The Earnings Threshold has been amended from the 2011 threshold of R172 000 per annum to R183 008.00 per annum with effect from 1 July 2012 and employers are urged to commence an investigation to ascertain the impact of the increased earning threshold on their salary bills. This is according to Johan Botes, Employment Director at Cliffe Dekker Hofmeyr business law firm.
Botes explains that on 26 April 2012, the Minister of Labour announced the Employment Conditions Commission (Commission) would review the Earnings Threshold determined in terms of the Basic Conditions of Employment Act 75 of 1997 (the BCEA).

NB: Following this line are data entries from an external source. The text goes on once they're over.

{"formula": "a-InGaZnO4 model prepared by cooling at 270 K/ps", "case": "O atom (neighbours Zn at 1.84 Å (which has 3 O), In at 2.09 Å (6 O), In at 2.11 Å (6 O); 3.0 Å from the defect) at an O vacancy (charge 0; the missing O was bonded to 1 In, 1 Ga and 2 Zn; nearest metals Ga at 1.7 Å, In at 1.8 Å, Zn at 2.5 Å, Zn at 2.6 Å and Ga at 3.4 Å), 1 eV broadening applied, energy calibrant: measured ZnO peak", "xc": "r2SCAN with half a core hole", "remark": "not checked against measurements; a learned potential made the glass", "O K-edge absorption cross section at the 1st of 3 peaks [Mb]": 1.03, "oxygen K-edge photoabsorption cross section at peak 2 of 3 [Mb]": 0.80, "O K-edge XAS peak height (absolute cross section, 3rd of 3 peaks) [Mb]": 0.80}
{"formula": "amorphous InGaZnO_x (In/Ga/Zn molar ratio 2/1/1)", "case": "O atom (neighbours Ga at 1.85 Å (which has 5 O), In at 2.08 Å (6 O), In at 2.13 Å (6 O)), pristine, quenched model 2, 1 eV broadening, energies calibrated against the measured ZnO peak", "xc": "r2SCAN with a full core hole", "remark": "not checked against measurements; a learned potential made the glass", "O K-edge absorption cross section at the 1st of 3 peaks [Mb]": 1.10, "oxygen K-edge photoabsorption cross section at peak 2 of 3 [Mb]": 0.79, "O K-edge XAS peak height (absolute cross section, 3rd of 3 peaks) [Mb]": 0.81}
{"formula": "non-crystalline In-Ga oxide of metal composition In:Ga = 3:1", "case": "mean spectrum of 8 random O atoms, pristine, quenched model 1, 1 eV broadening, energies calibrated against the measured ZnO peak", "xc": "r2SCAN with a full core hole", "remark": "not checked against measurements; a learned potential made the glass", "O K-edge absorption cross section at the 1st of 2 peaks [Mb]": 0.98, "oxygen K-edge photoabsorption cross section at peak 2 of 2 [Mb]": 0.76}
{"formula": "amorphous InGaZnO_x (In/Ga/Zn molar ratio 1/1/2)", "case": "O atom (neighbours Ga at 1.84 Å (which has 5 O), Zn at 1.91 Å (4 O), Zn at 1.97 Å (4 O)), pristine, quenched model 3, 1 eV broadening, energies calibrated against the measured ZnO peak", "xc": "r2SCAN with a full core hole", "remark": "not checked against measurements; a learned potential made the glass", "O K-edge absorption cross section at the 1st of 2 peaks [Mb]": 1.19, "oxygen K-edge photoabsorption cross section at peak 2 of 2 [Mb]": 0.73}
{"formula": "amorphous InGaZnO_x (In/Ga/Zn molar ratio 5/1/6)", "case": "O atom (neighbours Zn at 2.02 Å (which has 4 O), In at 2.14 Å (5 O), Zn at 2.24 Å (5 O), In at 2.36 Å (6 O)), pristine, quenched model 4, 1 eV broadening, energies calibrated against the measured ZnO peak", "xc": "r2SCAN with half a core hole", "remark": "not checked against measurements; a learned potential made the glass", "O K-edge absorption cross section at the 1st of 2 peaks [Mb]": 1.13, "oxygen K-edge photoabsorption cross section at peak 2 of 2 [Mb]": 0.91}
{"formula": "non-crystalline In-Ga oxide of metal composition In:Ga = 1:1", "case": "O atom (neighbours Ga at 1.86 Å (which has 5 O), In at 2.05 Å (5 O), In at 2.24 Å (6 O)), pristine, quenched model 3, 1 eV broadening, energies calibrated against the measured ZnO peak", "xc": "r2SCAN with half a core hole", "remark": "not checked against measurements; a learned potential made the glass", "O K-edge absorption cross section at the 1st of 4 peaks [Mb]": 0.83, "oxygen K-edge photoabsorption cross section at peak 2 of 4 [Mb]": 1.14, "O K-edge XAS peak height (absolute cross section, 3rd of 4 peaks) [Mb]": 0.97, "peak absorption cross section σ_peak at the oxygen K edge (4th peak out of 4) [Mb]": 0.52}
{"formula": "amorphous In-Ga-Zn oxide (In:Ga:Zn = 2:2:1)", "case": "O atom (neighbours Ga at 1.87 Å (which has 4 O), Ga at 1.88 Å (4 O), Zn at 2.10 Å (5 O)), defect-free, quenched sample 2, 1 eV broadening, energy scale calibrated to ZnO's measured peak", "xc": "r2SCAN with a full core hole", "remark": "not checked against measurements; a learned potential made the glass", "O K-edge absorption cross section at the 1st of 2 peaks [Mb]": 1.22, "oxygen K-edge photoabsorption cross section at peak 2 of 2 [Mb]": 0.95}
{"formula": "amorphous InGaZnO_x (In/Ga/Zn molar ratio 3/1/2)", "case": "O atom (neighbours Ga at 1.86 Å (which has 5 O), Zn at 1.98 Å (4 O), Zn at 2.16 Å (5 O), In at 2.21 Å (5 O)), pristine, quenched model 2, 1 eV broadening, energies calibrated against the measured ZnO peak", "xc": "r2SCAN with half a core hole", "remark": "not checked against measurements; a learned potential made the glass", "O K-edge absorption cross section at the 1st of 3 peaks [Mb]": 1.29, "oxygen K-edge photoabsorption cross section at peak 2 of 3 [Mb]": 0.84, "O K-edge XAS peak height (absolute cross section, 3rd of 3 peaks) [Mb]": 0.93}
{"formula": "amorphous InGaZnO_x (In/Ga/Zn molar ratio 10/1/1)", "case": "O atom (neighbours In at 2.15 Å (which has 3 O), In at 2.17 Å (5 O), In at 2.19 Å (5 O), In at 2.37 Å (6 O); 2.45 Å from the defect) at an O vacancy (charge 0; the missing O was bonded to 3 In; nearest metals In at 1.5 Å, In at 1.9 Å, In at 2.6 Å, In at 3.0 Å and In at 3.5 Å), 1 eV broadening applied, energy calibrant: measured ZnO peak", "xc": "r2SCAN with half a core hole", "remark": "not checked against measurements; a learned potential made the glass", "O K-edge absorption cross section at the 1st of 4 peaks [Mb]": 1.16, "oxygen K-edge photoabsorption cross section at peak 2 of 4 [Mb]": 0.99, "O K-edge XAS peak height (absolute cross section, 3rd of 4 peaks) [Mb]": 0.82, "peak absorption cross section σ_peak at the oxygen K edge (4th peak out of 4) [Mb]": 0.43}
{"formula": "amorphous-phase Ga2O3", "case": "O atom (of a hydroxyl; neighbours Ga at 1.85 Å (which has 4 O), Ga at 1.94 Å (5 O); H at 1.008 Å; 1.01 Å from the defect) at interstitial H (charge +1; as a hydroxyl; nearest metals Ga at 2.2 Å, Ga at 2.3 Å, Ga at 2.6 Å, Ga at 2.9 Å and Ga at 2.9 Å), 1 eV broadening applied, energy calibrant: measured ZnO peak", "xc": "r2SCAN with a full core hole", "remark": "not checked against measurements; a learned potential made the glass; includes a lasting rearrangement of the glass", "O K-edge peak absorption cross section (single peak) [Mb]": 1.38}
{"formula": "amorphous In-Ga-Zn oxide (In:Ga:Zn = 3:1:1)", "case": "O atom (neighbours Ga at 1.82 Å (which has 5 O), Zn at 1.93 Å (4 O), In at 2.11 Å (5 O); 2.78 Å from the defect) at an O vacancy (charge +2; the missing O was bonded to 2 In and 1 Zn; nearest metals In at 2.6 Å, In at 2.6 Å, Zn at 2.9 Å, Ga at 3.1 Å and In at 3.5 Å), 1 eV broadening, energy scale calibrated to ZnO's measured peak", "xc": "r2SCAN with a full core hole", "remark": "not checked against measurements; a learned potential made the glass; includes a lasting rearrangement of the glass", "O K-edge absorption cross section at the 1st of 3 peaks [Mb]": 0.80, "oxygen K-edge photoabsorption cross section at peak 2 of 3 [Mb]": 0.96, "O K-edge XAS peak height (absolute cross section, 3rd of 3 peaks) [Mb]": 0.52}
{"formula": "amorphous InGaZnO_x (In/Ga/Zn molar ratio 5/1/3)", "case": "O atom (neighbours Zn at 1.91 Å (which has 4 O), Zn at 2.00 Å (4 O), Zn at 2.03 Å (5 O), In at 2.12 Å (5 O)), pristine, quenched model 1, 1 eV broadening, energies calibrated against the measured ZnO peak", "xc": "LAK with a full core hole on r2SCAN geometries", "remark": "not checked against measurements; a learned potential made the glass", "O K-edge absorption cross section at the 1st of 2 peaks [Mb]": 1.00, "oxygen K-edge photoabsorption cross section at peak 2 of 2 [Mb]": 0.49}
{"formula": "amorphous InGaZnO_x (In/Ga/Zn molar ratio 2/1/2)", "case": "O atom (neighbours In at 2.13 Å (which has 5 O), In at 2.20 Å (6 O), In at 2.22 Å (5 O), In at 2.52 Å (6 O); 2.34 Å from the defect) at an O vacancy (charge +2; the missing O was bonded to 3 In and 1 Zn; nearest metals In at 2.1 Å, Zn at 2.1 Å, In at 2.3 Å, In at 2.7 Å and In at 3.3 Å), 1 eV broadening applied, energy calibrant: measured ZnO peak", "xc": "LAK with a full core hole on r2SCAN geometries", "remark": "not checked against measurements; a learned potential made the glass", "O K-edge absorption cross section at the 1st of 4 peaks [Mb]": 0.94, "oxygen K-edge photoabsorption cross section at peak 2 of 4 [Mb]": 0.61, "O K-edge XAS peak height (absolute cross section, 3rd of 4 peaks) [Mb]": 0.80, "peak absorption cross section σ_peak at the oxygen K edge (4th peak out of 4) [Mb]": 0.37}
{"formula": "non-crystalline In-Zn oxide of metal composition In:Zn = 1:1", "case": "O atom (neighbours Zn at 2.16 Å (which has 4 O), Zn at 2.27 Å (4 O), In at 2.30 Å (5 O), In at 2.35 Å (6 O), In at 2.40 Å (6 O)), pristine, quenched model 4, 1 eV broadening, energies calibrated against the measured ZnO peak", "xc": "LAK with a full core hole on r2SCAN geometries", "remark": "not checked against measurements; a learned potential made the glass", "O K-edge absorption cross section at the 1st of 2 peaks [Mb]": 0.83, "oxygen K-edge photoabsorption cross section at peak 2 of 2 [Mb]": 1.18}
{"formula": "non-crystalline In-Zn oxide of metal composition In:Zn = 1:3", "case": "O atom (neighbours Zn at 1.94 Å (which has 4 O), Zn at 1.96 Å (4 O), Zn at 1.99 Å (5 O), Zn at 2.32 Å (5 O)), pristine, quenched model 4, 1 eV broadening, energies calibrated against the measured ZnO peak", "xc": "r2SCAN with a full core hole", "remark": "not checked against measurements; a learned potential made the glass", "O K-edge absorption cross section at the 1st of 3 peaks [Mb]": 1.10, "oxygen K-edge photoabsorption cross section at peak 2 of 3 [Mb]": 0.64, "O K-edge XAS peak height (absolute cross section, 3rd of 3 peaks) [Mb]": 0.64}
{"formula": "amorphous InGaZnO_x (In/Ga/Zn molar ratio 1/3/6)", "case": "O atom (neighbours Zn at 1.92 Å (which has 4 O), Zn at 1.94 Å (5 O), In at 2.08 Å (5 O)), pristine, quenched model 2, 1 eV broadening, energies calibrated against the measured ZnO peak", "xc": "r2SCAN with half a core hole", "remark": "not checked against measurements; a learned potential made the glass", "O K-edge peak absorption cross section (single peak) [Mb]": 1.21}
{"formula": "amorphous InGaZnO_x (In/Ga/Zn molar ratio 1/3/2)", "case": "O atom (neighbours Ga at 1.83 Å (which has 4 O), Ga at 1.83 Å (5 O), Zn at 1.89 Å (4 O)), pristine, quenched model 4, 1 eV broadening, energies calibrated against the measured ZnO peak", "xc": "r2SCAN with a full core hole", "remark": "not checked against measurements; a learned potential made the glass", "O K-edge absorption cross section at the 1st of 2 peaks [Mb]": 1.45, "oxygen K-edge photoabsorption cross section at peak 2 of 2 [Mb]": 0.68}
{"formula": "amorphous InGaZnO_x (In/Ga/Zn molar ratio 4/1/1)", "case": "O atom (neighbours Ga at 1.89 Å (which has 4 O), Zn at 2.08 Å (4 O), In at 2.14 Å (6 O), In at 2.40 Å (6 O)), pristine, quenched model 3, 1 eV broadening, energies calibrated against the measured ZnO peak", "xc": "LAK with a full core hole on r2SCAN geometries", "remark": "not checked against measurements; a learned potential made the glass", "O K-edge absorption cross section at the 1st of 2 peaks [Mb]": 1.48, "oxygen K-edge photoabsorption cross section at peak 2 of 2 [Mb]": 0.50}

“Employees earning in excess of the Earnings threshold are excluded from specific provisions of the BCEA, notably the obligation to pay overtime and extra remuneration for work performed on Sundays. Employers are not obliged to provide these employees with a meal interval and also receive a reprieve from certain obligations relating to night work and additional remuneration for work on public holidays,” he explains.
“Prudent employers have reviewed their employment contracts to ensure no contractual right to the above exclusions are created. Where this was not done, by way of example, an employee earning above the threshold may be excluded from claiming statutory overtime, but may have a claim for overtime in terms of the employment contract with his employer. Employment contracts should carefully be scrutinised to ensure that such rights are not created unintentionally,” notes Botes.
He says that the Earnings Threshold is also an important and relevant factor to consider when reviewing employee salaries. The indirect variable salary costs arising from the BCEA (including payment for overtime, public holidays and work performed on Sundays) can play havoc with the labour portion of any employer’s budget. The employer can achieve a greater level of stability by ensuring that employees are remunerated in excess of the Earnings Threshold. Even though irregular overtime payments are not included in determining whether an employee earns in excess of the Earnings Threshold.
“in many instances the additional cost of increasing employee remuneration to above the Earnings Threshold may be offset by the saving achieved when the obligation to pay the variable costs falls away,” he adds.
The amendment was promulgated by the Minister of Labour, Nelisiwe Mildred Oliphant on 1 June 2012.